While Mr. Trump’s America First policy is a harsh rejection of multilateralism, many United Nations diplomats valued Ms. Haley as a pragmatic envoy who could explain the president to a world confused by the chaos in Washington. She also developed a good relationship with António Guterres, the United Nations secretary general, and helped avoid what could have been a breakdown between the United States and the United Nations.
She protected some of the American investment in the United Nations against the most drastic budget cuts sought by the White House, while also working to reform the United Nations bureaucracy, a longtime American bipartisan goal and also a priority for Mr. Guterres. She also managed the effort to pass tough new sanctions on North Korea.
She maintained some independence from the president on relations with Russia and other matters. She was visibly dismayed in August 2017, for example, when the president said he could not rule out a “military option” to respond to unrest in Venezuela.
But Ms. Haley also has been the face of misguided and cruel Trump initiatives, like cutting funds to the agency providing crucial assistance to millions of Palestinian refugees.

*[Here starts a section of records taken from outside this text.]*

rev-vdW-DF2 gives a 2D sheet of Mo1 Te2 (bilayer, 180° twist, Te above a hollow site) a bilayer binding energy of 0.289 J/m².
MACE-MPA-0+D3(BJ) (machine-learned potential) gives a 2D sheet of Bi1 S1 Sb1 Te2 (bilayer, 180° twist, Te on top of Te) a bilayer binding energy of 0.246 J/m².
SevenNet-0+D3(BJ) (machine-learned potential) gives a 2D sheet of ordered In0.5Ga0.5Se (parallel bilayer, Se-on-In stacking) a bilayer binding energy of 0.292 J/m².
MACE-MPA-0+D3(BJ) (machine-learned potential) gives a 2D sheet of Se2 Sn1 (bilayer, 180° twist, Se on top of Se) a bilayer binding energy of 0.232 J/m².
LDA gives a 2D sheet of In1 Te1 (bilayer, 0° twist, Te atop Te) a bilayer binding energy of 0.067 J/m².
PBE+D3(BJ) gives a 2D sheet of ordered GaSe0.5S0.5 (double layer, interlayer rotation 180°, S at the Ga top site) a bilayer binding energy of 0.284 J/m².
PBE+D3(BJ) predicts that a 2D sheet of ordered In0.5Ga0.5S0.5Te0.5 (double layer, interlayer rotation 180°, S at the Ga top site) has a bilayer binding energy of 0.293 J/m².
PBE+D3(BJ) gives a 2D sheet of S1 Se1 W1 (bilayer, parallel stacking, S above a hollow site) a bilayer binding energy of 0.536 J/m².
r2SCAN+rVV10 gives a 2D sheet of S2 W1 (bilayer, 0° twist, S atop S) a bilayer binding energy of 0.213 J/m².
vdW-DF-cx gives a 2D sheet of Bi2 Se2 Te1 (parallel bilayer, Se-on-Te stacking) a bilayer binding energy of 0.399 J/m².
PBEsol+D3(BJ) predicts that a sheet of BiSbSe2Te (two layers, parallel, Se over Se) has a bilayer binding energy of 0.388 J/m².
PBE+D3(BJ) gives a sheet of MoSSe (two layers, turned 180°, S over Se) a bilayer binding energy of 0.356 J/m².
PBE+D3(BJ) gives a sheet of In2SeS (two layers, turned 180°, S over In) a bilayer binding energy of 0.292 J/m².
PBE+D3(BJ) gives a sheet of CdCl2 (two layers, turned 180°, Cl over Cl) a bilayer binding energy of 0.121 J/m².
PBE+D3(BJ) predicts that a sheet of HfSe2 (two layers, parallel, Se over Hf) has a bilayer binding energy of 0.361 J/m².
PBE+D3(BJ) gives a 2D sheet of Sb2 Se1 Te2 (double layer, interlayer rotation 180°, Se at the Sb top site) a bilayer binding energy of 0.425 J/m².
compound & space group & case & theory & remark & result & observed \\
\hline
Ba2O9PbZr3 & P4/mmm, no. 123 & at p = 10 GPa & PBEsol & doubtful & hole mass (harmonic mean over directions) 1.551 m_e & - \\
NaSbTe2 & P3m1, no. 156 & - & HSE06@PBE & - & computed smallest direct gap 0.678 eV & NaSbTe2 (alloy, Fm-3m): band gap 0.47 eV \\
Fe6ScSn6 & P6/mmm, no. 191 & - & PBE & - & formation energy -0.10 eV/atom & - \\
half-Heusler AuMgSn & - & uniaxial [110] strain of +1.2% & PET-OMAD-S (machine-learned potential) & - & volume 22.1 Å³/atom & unstrained AuMgSn (F-43m): volume 21.95 Å³/atom (diffraction) \\
hexagonal chromium disilicide & - & uniaxial [0001] strain of +1.2% & PBE & - & volume 12.0 Å³/atom & unstrained CrSi2 (P6422): volume 12.02 Å³/atom (diffraction) \\
Mo2Ta2W & Fmmm, no. 69 & +3% biaxial strain parallel to (001) & PET-OMat-S (machine-learned potential) & - & energy relative to the unstrained cell 28.62 meV/atom; mean in-plane stress, positive in tension 8.853 GPa & - \\
MgGe2HfO5 & P3m1 & - & rVV10 & - & electron effective mass 0.65 m_e & - \\
HfN3NbTi & I4mm, no. 107 & - & SevenNet-l3i5 (machine-learned potential) & - & volume 10.9 Å³/atom & - \\
GeLa2O7Si & Cm, no. 8 & same cell size and shape as In2GeSiO7 & optB88-vdW & - & electron effective mass 0.70 m_e & - \\
ordered CdS0.5Se0.5 & P3m1, no. 156 & at p = 1.5 GPa & GW (G₀W₀@PBEsol) & - & computed smallest direct gap 1.449 eV & - \\
AsBiLi2O8Pt4 & P4mm, no. 99 & - & SevenNet-0 (machine-learned potential) & without LO-TO splitting & highest zone-center phonon 577 cm-1 & - \\
CaCu2S2 & I4/mmm, no. 139 & - & PET-OMat-S (machine-learned potential) & - & volume 16.9 Å³/atom & - \\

On her watch, the United States has withdrawn from the Paris agreement on climate change and the United Nations Human Rights Council and has not done enough to push back against Israeli abuses in Gaza.
Ms. Haley has taken a hard line against Iran as Mr. Trump abrogated the deal to control its nuclear weapons, and she has warned that the United States will be “taking names” of countries that don’t support its agenda.
Like most Republican leaders, Ms. Haley performed a dizzying pirouette during the 2016 presidential campaign. Then the governor of South Carolina, she started out attacking Mr. Trump as “everything a governor doesn’t want in a president.” Once his rise seemed certain, she helped make it so by enthusiastically defending him.
With no background in foreign affairs — a deficit for a presidential candidate — she accepted the United Nations appointment and became one of only a half-dozen women in a cabinet-level job. An Indian-American, she also became one of the even smaller number of people of color at the top of the administration.
Ms. Haley quickly positioned herself as the equal of then-Secretary of State Rex Tillerson. Because of his tentative demeanor and rare public appearances, Mr. Tillerson essentially ceded his role as America’s leading foreign policy voice to Ms. Haley.
Once Mike Pompeo replaced Mr. Tillerson and John Bolton, a former United Nations envoy who detests the organization, became White House national security adviser, they asserted more influence. There have been conflicts reported between Ms. Haley and Mr. Bolton, in particular.
She was also the first American ambassador to experience the indignity of seeing her president laughed at during the annual speech to the United Nations General Assembly, a reaction in line with the plunge in America’s international standing under Mr. Trump.
Ms. Haley has navigated the political shoals of the Trump administration better than many of her colleagues, escaping the demeaning tweets the president meted out when his appointees broke ranks, as she sometimes did.
And while the president was angered by her announcement about sensible sanctions over the use of chemical weapons by Russia’s ally Syria, it turned out she was describing a decision that had been changed without anyone telling her. Her official scold, Larry Kudlow, the president’s economics adviser, admitted he was wrong.
“She was certainly not confused,” Mr. Kudlow said.